→ **Exercise requirements**:
- A) According to the Xen patch review below, what has to be taken into consideration when sub-page BARs are mapped or unmapped?
- B) Decide whether each statement agrees with the Xen patch review below, answering yes or no and quoting the deciding words. The statements are that (i) the patch adds handlers for mapping the BARs, (ii) the reviewer sees no sign of a problem in PFN_UP(), and (iii) the reviewer recommends an actual read in vpci_cmd_read.

→ **Text segment**:
[Date Prev][Date Next][Thread Prev][Thread Next][Date Index][Thread Index]

Re: [Xen-devel] [PATCH v3 5/9] xen/vpci: add handlers to map the BARs



>>> On 27.04.17 at 16:35, <roger.pau@xxxxxxxxxx> wrote:
> +static int vpci_modify_bars(struct pci_dev *pdev, const bool map)
> +{
> +    struct vpci_header *header = &pdev->vpci->header;
> +    unsigned int i;
> +    int rc = 0;
> +
> +    for ( i = 0; i < ARRAY_SIZE(header->bars); i++ )
> +    {
> +        paddr_t gaddr = map ? header->bars[i].gaddr
> +                            : header->bars[i].mapped_addr;
> +        paddr_t paddr = header->bars[i].paddr;
> +
> +        if ( header->bars[i].type != VPCI_BAR_MEM &&
> +             header->bars[i].type != VPCI_BAR_MEM64_LO )
> +            continue;
> +
> +        rc = modify_mmio(pdev->domain, _gfn(PFN_DOWN(gaddr)),
> +                         _mfn(PFN_DOWN(paddr)), PFN_UP(header->bars[i].size),

The PFN_UP() indicates a problem: For sub-page BARs you can't
blindly map/unmap them without taking into consideration other
devices sharing the same page.

> +                         map);
> +        if ( rc )
> +            break;
> +
> +        header->bars[i].mapped_addr = map ? gaddr : 0;
> +    }
> +
> +    return rc;
> +}

Shouldn't this function somewhere honor the unset flags?

> +static int vpci_cmd_read(struct pci_dev *pdev, unsigned int reg,
> +                         union vpci_val *val, void *data)
> +{
> +    struct vpci_header *header = data;
> +
> +    val->word = header->command;

Rather than reading back and storing the value in the write handler,
I'd recommending doing an actual read here.

> +static int vpci_cmd_write(struct pci_dev *pdev, unsigned int reg,
> +                          union vpci_val val, void *data)

→ **Recorded data**:
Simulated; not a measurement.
{"formula": "MgInF3", "space_group": "Pm-3m", "property": "spin–orbit splittings at the band edges", "method": {"name": "r²SCAN with spin–orbit coupling", "program": "dft", "known_error": "In our tests on 11 semiconductors with no atom heavier than tellurium, r²SCAN's split-off energies were typically 5% under the measured ones (in Carrier and Wei, arXiv:cond-mat/0403409), while its gaps are usually too narrow, and its spin splittings have had only one test against measurement (Sakano et al., arXiv:1205.3005)."}, "notes": ["The bands, and so the gap, were made self-consistent with spin–orbit coupling, with no atom moved.", "The crystal has an inversion, which with time reversal keeps every level twofold, so no band's spins are split.", "The remaining notes are on the crystal's structure and ground state.", "The gap of a halide in r²SCAN is typically 25 to 35% too narrow, by our tests."], "structure": {"cell": {"a": 4.073}, "sites": [["Mg", "1a", 0, 0, 0], ["In", "1b", 0.5, 0.5, 0.5], ["F", "3d", 0.5, 0, 0]], "relaxed_in": "r²SCAN", "starting_structure": "a calculated one from the Alexandria database"}, "values": {"r²SCAN_gap_without_the_coupling_eV": 3.15, "r²SCAN_gap_with_the_coupling_eV": 3.13, "valence_top_at": "M", "conduction_bottom_at": "X", "valence_spin_splitting_meV": 0, "valence_spin_splitting_coefficient_α_eV_Å": 0, "conduction_spin_splitting_meV": 0, "conduction_spin_splitting_coefficient_α_eV_Å": 0}, "ground_state": {"method": "r²SCAN", "program": "dft", "energy_above_hull_meV_per_atom": 95, "magnetic_order": "none"}, "notes_on_the_results": {"notes": ["Without the coupling, neither edge is a threefold level that lies clear of the other bands, so no split-off energy is given."]}, "run_times": {"this_property": ["r²SCAN+SOC single point with band energies (5 atoms, 128 k-points, with a search for the band edges over many further k-points): 6 s on 4 vCPUs (Intel Xeon)."]}}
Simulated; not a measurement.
{"formula": "ScNi2", "space_group": "Fd-3m", "property": "Raman spectrum", "method": {"name": "harmonic modes at Γ, from force constants by perturbation theory in r²SCAN", "program": "The DFT code, with our own scripts for the modes and their symmetries", "known_error": "In our tests on 8 metals, half of 23 measured Raman lines were met within 2.1%, but three were 13 to 15% off."}, "notes": ["The lines' areas aren't calculated.", "The k-points can move a metal's low modes far: in our tests a denser mesh raised one by half in one metal, and made a large imaginary one real in another."], "caution": "Some of these results are doubtful; see the notes after them.", "structure": {"origin_choice": 2, "cell": {"a": 6.848}, "sites": [["Sc", "8a", 0.125, 0.125, 0.125], ["Ni", "16d", 0.5, 0.5, 0.5]], "relaxed_in": "r²SCAN", "starting_structure": "a measured one from the Crystallography Open Database"}, "values": {"lines_allowed_by_symmetry": 1, "strongest_line_cm-1": 248, "strongest_line_percent_of_area": null, "strongest_line_efficiency_1e-9_per_cm_per_sr": null, "total_efficiency_1e-9_per_cm_per_sr": null, "lines": [{"frequency_cm-1": 248, "symmetry": "T2g", "kinetic_energy_and_motion": "Sc 100%"}], "optical_modes_by_where_symmetry_allows_them": {"Raman": "T2g", "infrared": "2T1u", "neither Raman nor infrared": "A2u + Eu + T2u"}}, "ground_state": {"method": "r²SCAN", "program": "dft", "energy_above_hull_meV_per_atom": 0, "magnetic_order": "none"}, "notes_on_the_results": {"notes": ["In r²SCAN the crystal has no gap, so any laser would be in resonance.", "A separate calculation of its harmonic spectrum, by frozen waves, found no imaginary mode at its own wavevectors."]}, "run_times": {"this_property": ["r²SCAN DFPT Γ-point phonons with their ground state (6 atoms, 10×10×10 k-mesh): 2.5 min on 16 vCPUs (AMD EPYC)."]}}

→ **Answers to the tasks**:
- A) Other devices sharing the same page have to be taken into consideration.

- B)
(i) Yes, the subject line says "add handlers to map the BARs".
(ii) No, the reviewer writes "The PFN_UP() indicates a problem".
(iii) Yes, the reviewer recommends "doing an actual read here".